# TASK DETAILS
Please give back word for word the lines below, from the first one through the one with "-0.078 J/m2 | - |".

# EXERCISE INPUT
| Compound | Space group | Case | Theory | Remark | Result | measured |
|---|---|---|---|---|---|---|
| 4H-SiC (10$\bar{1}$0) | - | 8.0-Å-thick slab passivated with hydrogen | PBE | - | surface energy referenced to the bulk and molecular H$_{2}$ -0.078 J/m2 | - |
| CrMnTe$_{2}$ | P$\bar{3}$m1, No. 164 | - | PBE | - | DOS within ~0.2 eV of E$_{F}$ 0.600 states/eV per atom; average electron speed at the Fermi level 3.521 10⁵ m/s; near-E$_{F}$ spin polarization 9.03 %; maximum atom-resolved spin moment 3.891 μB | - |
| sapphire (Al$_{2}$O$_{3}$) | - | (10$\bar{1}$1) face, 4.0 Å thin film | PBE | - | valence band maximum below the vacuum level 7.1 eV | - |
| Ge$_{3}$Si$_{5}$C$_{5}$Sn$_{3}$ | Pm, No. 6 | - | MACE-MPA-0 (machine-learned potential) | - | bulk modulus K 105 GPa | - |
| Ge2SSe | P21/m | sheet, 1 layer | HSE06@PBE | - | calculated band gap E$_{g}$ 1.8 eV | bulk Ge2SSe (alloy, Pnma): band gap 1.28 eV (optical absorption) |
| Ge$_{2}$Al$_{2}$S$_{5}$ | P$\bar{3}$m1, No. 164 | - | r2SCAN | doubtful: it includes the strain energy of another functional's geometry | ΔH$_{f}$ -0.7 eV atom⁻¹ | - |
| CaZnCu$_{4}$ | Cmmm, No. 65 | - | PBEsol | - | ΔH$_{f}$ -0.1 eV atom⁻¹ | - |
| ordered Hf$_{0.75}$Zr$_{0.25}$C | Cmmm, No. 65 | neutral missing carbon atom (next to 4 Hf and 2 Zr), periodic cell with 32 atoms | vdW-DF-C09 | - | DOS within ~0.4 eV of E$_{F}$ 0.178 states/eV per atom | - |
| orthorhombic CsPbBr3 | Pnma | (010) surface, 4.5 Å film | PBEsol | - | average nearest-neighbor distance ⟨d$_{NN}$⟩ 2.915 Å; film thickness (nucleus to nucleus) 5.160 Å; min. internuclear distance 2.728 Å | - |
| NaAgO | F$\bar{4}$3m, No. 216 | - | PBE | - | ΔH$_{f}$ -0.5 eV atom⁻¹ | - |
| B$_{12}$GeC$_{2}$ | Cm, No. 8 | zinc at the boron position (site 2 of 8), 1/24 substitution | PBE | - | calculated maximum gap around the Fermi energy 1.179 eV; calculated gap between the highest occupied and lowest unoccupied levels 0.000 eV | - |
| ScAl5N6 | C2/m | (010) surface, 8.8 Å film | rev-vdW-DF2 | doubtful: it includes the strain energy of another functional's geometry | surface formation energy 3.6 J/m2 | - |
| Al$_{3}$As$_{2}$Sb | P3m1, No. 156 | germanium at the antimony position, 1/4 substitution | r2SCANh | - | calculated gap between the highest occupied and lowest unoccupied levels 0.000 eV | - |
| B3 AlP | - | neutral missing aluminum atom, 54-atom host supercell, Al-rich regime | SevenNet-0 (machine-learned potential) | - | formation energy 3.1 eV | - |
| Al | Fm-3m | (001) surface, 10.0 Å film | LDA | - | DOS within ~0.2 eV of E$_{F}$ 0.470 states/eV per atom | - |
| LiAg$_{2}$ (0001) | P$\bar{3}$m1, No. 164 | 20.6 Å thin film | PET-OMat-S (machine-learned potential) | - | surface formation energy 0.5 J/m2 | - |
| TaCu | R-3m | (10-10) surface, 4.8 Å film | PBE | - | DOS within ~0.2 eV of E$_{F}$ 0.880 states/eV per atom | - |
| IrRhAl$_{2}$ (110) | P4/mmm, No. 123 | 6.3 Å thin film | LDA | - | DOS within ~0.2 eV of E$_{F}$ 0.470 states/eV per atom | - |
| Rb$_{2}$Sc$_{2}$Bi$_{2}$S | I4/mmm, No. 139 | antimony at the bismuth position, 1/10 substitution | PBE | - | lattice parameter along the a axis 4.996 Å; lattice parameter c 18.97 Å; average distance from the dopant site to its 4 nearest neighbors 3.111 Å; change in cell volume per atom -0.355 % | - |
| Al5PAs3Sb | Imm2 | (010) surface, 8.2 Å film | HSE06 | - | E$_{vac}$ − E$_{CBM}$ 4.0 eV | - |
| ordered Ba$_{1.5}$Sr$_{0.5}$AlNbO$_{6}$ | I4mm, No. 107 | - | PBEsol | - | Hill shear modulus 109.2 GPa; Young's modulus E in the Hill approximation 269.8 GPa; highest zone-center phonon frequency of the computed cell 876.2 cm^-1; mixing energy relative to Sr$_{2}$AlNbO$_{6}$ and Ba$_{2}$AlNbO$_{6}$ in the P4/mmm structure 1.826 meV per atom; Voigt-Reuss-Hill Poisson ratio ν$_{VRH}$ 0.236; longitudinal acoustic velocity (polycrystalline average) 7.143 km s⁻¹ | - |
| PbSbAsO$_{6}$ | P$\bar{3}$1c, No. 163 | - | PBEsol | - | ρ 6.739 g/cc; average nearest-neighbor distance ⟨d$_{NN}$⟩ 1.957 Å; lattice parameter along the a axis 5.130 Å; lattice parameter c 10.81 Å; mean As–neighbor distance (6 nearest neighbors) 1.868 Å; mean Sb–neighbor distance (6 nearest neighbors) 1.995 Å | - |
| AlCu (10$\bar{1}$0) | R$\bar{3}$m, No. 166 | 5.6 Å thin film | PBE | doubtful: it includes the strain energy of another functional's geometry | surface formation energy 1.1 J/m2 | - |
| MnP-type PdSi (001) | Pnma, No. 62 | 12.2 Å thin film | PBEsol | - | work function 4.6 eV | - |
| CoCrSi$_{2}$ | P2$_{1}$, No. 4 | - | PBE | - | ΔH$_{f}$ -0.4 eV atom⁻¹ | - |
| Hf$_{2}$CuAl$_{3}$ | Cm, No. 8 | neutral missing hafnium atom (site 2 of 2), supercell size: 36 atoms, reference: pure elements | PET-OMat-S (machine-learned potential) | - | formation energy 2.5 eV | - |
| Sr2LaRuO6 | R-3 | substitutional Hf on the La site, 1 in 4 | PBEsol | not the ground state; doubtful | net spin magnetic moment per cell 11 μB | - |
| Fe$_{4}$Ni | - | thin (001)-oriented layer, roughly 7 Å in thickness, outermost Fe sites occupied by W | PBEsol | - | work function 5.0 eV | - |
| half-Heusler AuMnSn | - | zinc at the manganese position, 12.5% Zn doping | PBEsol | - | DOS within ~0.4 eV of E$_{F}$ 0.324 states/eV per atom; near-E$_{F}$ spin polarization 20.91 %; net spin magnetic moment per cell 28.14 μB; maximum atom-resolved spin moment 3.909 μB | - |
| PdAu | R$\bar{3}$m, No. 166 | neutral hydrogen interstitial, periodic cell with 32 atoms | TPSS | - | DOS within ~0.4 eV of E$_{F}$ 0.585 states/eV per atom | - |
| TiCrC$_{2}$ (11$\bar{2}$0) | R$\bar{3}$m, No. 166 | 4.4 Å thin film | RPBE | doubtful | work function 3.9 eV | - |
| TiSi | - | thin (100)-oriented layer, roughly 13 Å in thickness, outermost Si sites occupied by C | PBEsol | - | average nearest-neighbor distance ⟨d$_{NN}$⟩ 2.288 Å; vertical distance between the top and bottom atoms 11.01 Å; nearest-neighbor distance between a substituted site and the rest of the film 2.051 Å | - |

# OUTPUT OF THE EXERCISE
| Compound | Space group | Case | Theory | Remark | Result | measured |
|---|---|---|---|---|---|---|
| 4H-SiC (10$\bar{1}$0) | - | 8.0-Å-thick slab passivated with hydrogen | PBE | - | surface energy referenced to the bulk and molecular H$_{2}$ -0.078 J/m2 | - |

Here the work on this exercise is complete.